According to a well-known theory in quantum physics, a particle’s behavior changes depending on whether there is an observer or not. It basically suggests that reality is a kind of illusion and exists only when we are looking at it. Numerous quantum experiments were conducted in the past and showed that this indeed might be the case.
Now, physicists at the Australian National University have found further evidence for the illusory nature of reality. They recreated the John Wheeler’s delayed-choice experiment and confirmed that reality doesn’t exist until it is measured, at least on the atomic scale.
Some particles, such as photons or electrons, can behave both as particles and as waves.Here comes a question of what exactly makes a photon or an electron act either as a particle or a wave. This is what Wheeler’s experiment asks: at what point does an object ‘decide’?
The results of the Australian scientists’ experiment, which were published in the journal Nature Physics, show that this choice is determined by the way the object is measured, which is in accordance with what quantum theory predicts.

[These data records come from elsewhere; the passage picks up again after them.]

formula & symmetry & method & static dielectric constant ε_0 \\
\hline
Na5Fe3Sb2O10 & P1 & ML-r²SCAN+U, with HSE06's ε∞ & 15.1 \\
LaPN2 & C2/c & ML-DFT (r2SCAN) & 15.2 \\
Rb2NaGaO3 & Aem2 & ML-r²SCAN+U and HSE06 & 9.2 \\
Ca4Hf2Mg8ZrSe6S12 & P-1 & ML-r²SCAN and r²SCAN+rVV10 & 20.6 \\
MnZn2Sb2N2O9 & P-1 & ML-r²SCAN+U, with HSE06's ε∞ & 10.3 \\
Mg15PtS16 & Im-3m & ML-DFT (r2SCAN) & 16.5 \\
AgMoF5 & Aem2 & ML-r²SCAN+U and HSE06 & 6.6 \\
BiSr2InO6 & P-1 & ML-DFT (r2SCAN) & 18.2 \\
LiLa3Mn3SnS10 & P63 & ML-DFT (r2SCAN) & 17.9 \\
RbLaZnTe3 & Cmcm & ML-r²SCAN and r²SCAN+rVV10 & 11.4 \\
SnTe3O8 & Immm & ML-DFT (r2SCAN) & 23.8 \\
AgScSi2O6 & C2/c & ML-hybrid DFT (HSE06) & 9.9 \\
Cr5O12 & Pbcn & ML-r²SCAN+U, with HSE06's ε∞ & 8.6 \\
SnPTe3F6 & C2/m & ML-r²SCAN and r²SCAN+rVV10 & 14.7 \\
TeS3O9 & P63/m & ML-DFT (r2SCAN) & 10.3 \\
LiSrAl3N4 (strontium lithium nitridoaluminate) & P-1 & ML-DFT (r2SCAN) & 13.7 \\
Ba2CuMo2SO12 & Cmcm & ML-r²SCAN+U and HSE06 & 12.0 \\
In2P3N7 & Cmc21 & ML-r²SCAN and HSE06 & 17.5 \\
Er2B2O5Cl2 & Pbam & ML-DFT (r2SCAN) & 7.1 \\
perovskite LaErO3 & - & ML-r²SCANh & 33.6 \\
Mg2GaNbN4 & Pmn21 & ML-DFT (r2SCAN) & 10.3 \\
Ca2GaOsO6 & I4/mmm & ML-r²SCAN+U and HSE06 & 23.0 \\
NiSnF6 & R-3 & ML-DFT (r2SCAN) & 4.99 \\
Ba3Gd2Ge3O12 & P21/c & ML-DFT (r2SCAN) & 13.0 \\
Zn2AlCr3Se8 & R-3m & ML-r²SCAN and HSE06 & 11.5 \\
SrSe2O6F2 & P-3 & ML-r²SCAN+rVV10 and HSE06 & 5.26 \\
K2Ti2O5 (potassium dititanate) & I41 & ML-DFT (r2SCAN) & 14.9 \\
HfSn2P4S12 & Ima2 & ML-DFT (r2SCAN) & 15.5 \\
Ba3O2(O2) & Imm2 & ML-r²SCAN, with HSE06's ε∞ & 20.7 \\
C13H10N2O4 & P21 & ML-DFT (r2SCAN) & 4.26 \\
half-Heusler TaPtGa & - & ML-DFT (r2SCAN) & 24.5 \\
Ba3Ca2TeS4 & Amm2 & ML-r²SCAN and r²SCAN+rVV10 & 12.4 \\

“It proves that measurement is everything. At the quantum level, reality does not exist if you are not looking at it,” said lead researcher Dr. Andrew Truscott in a press release.
The original version of John Wheeler’s experiment proposed in 1978 involved light beams being bounced by mirrors. However, it was difficult to implement it and get any conclusive results due to the level of technological progress back then. Now, it became possible to successfully recreate the experiment by using helium atoms scattered by laser light.
Dr. Truscott’s team forced a hundred of helium atoms into a state of matter called Bose-Einstein condensate. After this, they ejected all the atoms until there was only one left.